Sarah Dean has memorized that chain of events if not those words.

PVC pipe has been placed next to McClenney's head stone in his small community's cemetery, Sarah Dean told me. It's a place where the staff of an American flag may be placed for Decoration Day and other important dates on our American calendars.

To remember her grandson every day, Sarah Dean has kept his room a certain way: "You can just sit there and see him grow up" by looking at the pictures.

"He was a smart kid," she said.

While he had religion in his life, Sarah Dean says she doesn't think he was praying in his last half hour.

"He was damned mad," she said, having spoken with his fellow Marines.

Some of them returned because of him and were in the Bedford County Circuit Courtroom where we spoke about Daniel. They'd been comrades in the best sense of the word.

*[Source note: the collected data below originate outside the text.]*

## NbMoO5 (Amm2), -0.75% biaxial strain in the (001) plane
CHGNet 0.3.0 (machine-learned potential) results
energy relative to the unstrained cell: 1.560 meV/atom
mean in-plane stress, positive in tension: -2.308 GPa

## ordered W0.5Mo0.5S2, two-dimensional (2D) nanosheet, under an in-plane biaxial strain of +1%
Stillinger-Weber (force field) results
energy relative to the unstrained cell: 2.494 meV/atom
mean in-plane stress, positive in tension: 1.382 N/m

## NbO6Sr2Ti (P4/mmm), +1% uniaxial deformation along [100]
PET-MAD-S 1.6 (machine-learned potential) results
energy relative to the unstrained cell: 1.177 meV/atom
uniaxial stress, positive in tension: 2.971 GPa

## GeTe, two-dimensional (2D) nanosheet, under an in-plane biaxial strain of +1%
WC results
energy relative to the unstrained cell: 1.747 meV/atom
mean in-plane stress, positive in tension: 0.633 N/m

## CSi (P3m1), (10-10) biaxial strain, ε = -2.4%
EDIP (force field) results
energy relative to the unstrained cell: 18.88 meV/atom
mean in-plane stress, positive in tension: -12.46 GPa

## Co3FeMnNi3 (P-4m2), (001) biaxial strain, ε = +1%
SevenNet-0 (machine-learned potential) results
energy relative to the unstrained cell: 0.949 meV/atom
mean in-plane stress, positive in tension: 1.349 GPa

## B6NP5 (Cm), +1.5% [100]/[010] shear strain
PET-OMAD-S+D3(BJ) (machine-learned potential) results
energy relative to the unstrained cell: 1.224 meV/atom
shear stress: 2.526 GPa

## ordered Hf0.25Zr0.25Ti0.5S2 (P3m1), (0001) biaxial strain, ε = +1.5%
optB88-vdW results
energy relative to the unstrained cell: 4.751 meV/atom
mean in-plane stress, positive in tension: 2.361 GPa

## O3Pb2 (Cmcm), +2% uniaxial deformation along [100]
PET-MAD-S 1.6 (machine-learned potential) results
energy relative to the unstrained cell: 3.505 meV/atom
uniaxial stress, positive in tension: 3.631 GPa

## Ba2LaO6Ta (C2/m), (001) biaxial strain, ε = -1%
PW91 results
energy relative to the unstrained cell: 1.853 meV/atom
mean in-plane stress, positive in tension: -1.789 GPa

## ordered Cd0.5Hg0.5Te0.875Se0.125 (P3m1), biaxially strained by +2.4% in the (10-10) plane, cell otherwise fixed
SevenNet-l3i5 (machine-learned potential) results
energy relative to the unstrained cell: 9.722 meV/atom
mean in-plane stress, positive in tension: 1.712 GPa

## ZrNbW2N4 (Pmm2), -1.5% biaxial strain in the (001) plane
r²SCAN results
remark: doubtful
energy relative to the unstrained cell: 10.58 meV/atom

## Al6BaHfNi4 (P6/mmm), (0001) biaxial strain, ε = -1.2%
SevenNet-0 (machine-learned potential) results
energy relative to the unstrained cell: 3.034 meV/atom
mean in-plane stress, positive in tension: -2.557 GPa

## Sn3Si (P-4m2), +1.6% uniaxial strain along [110], other dimensions held
r²SCAN results
energy relative to the unstrained cell: 1.905 meV/atom
uniaxial stress, positive in tension: 1.273 GPa

## Co6Ga2Mn3Si (I4/mmm), biaxially strained by +1% in the (001) plane, cell otherwise fixed
GGA-PBEsol results
remark: doubtful
energy relative to the unstrained cell: 3.253 meV/atom

## GaInO3 (Cm), +0.75% uniaxial deformation along [010]
PET-OMat-S (machine-learned potential) results
energy relative to the unstrained cell: 0.401 meV/atom
uniaxial stress, positive in tension: 1.313 GPa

Before he left for Afghanistan, he said he might not come back and he took steps to be kind to his family.

His comrades signed a shirt he'd worn with them and gave it to Sarah Dean.

"They called him 'The Kid,' because he was so young, she said.

Soon it will be five years since McClenney went down fighting.

In those years, "On Christmas Eve... and every now and then," Sarah Dean says, "the light in his room comes on."

It's not a haint, she says.

"It's Daniel telling me he's still with me."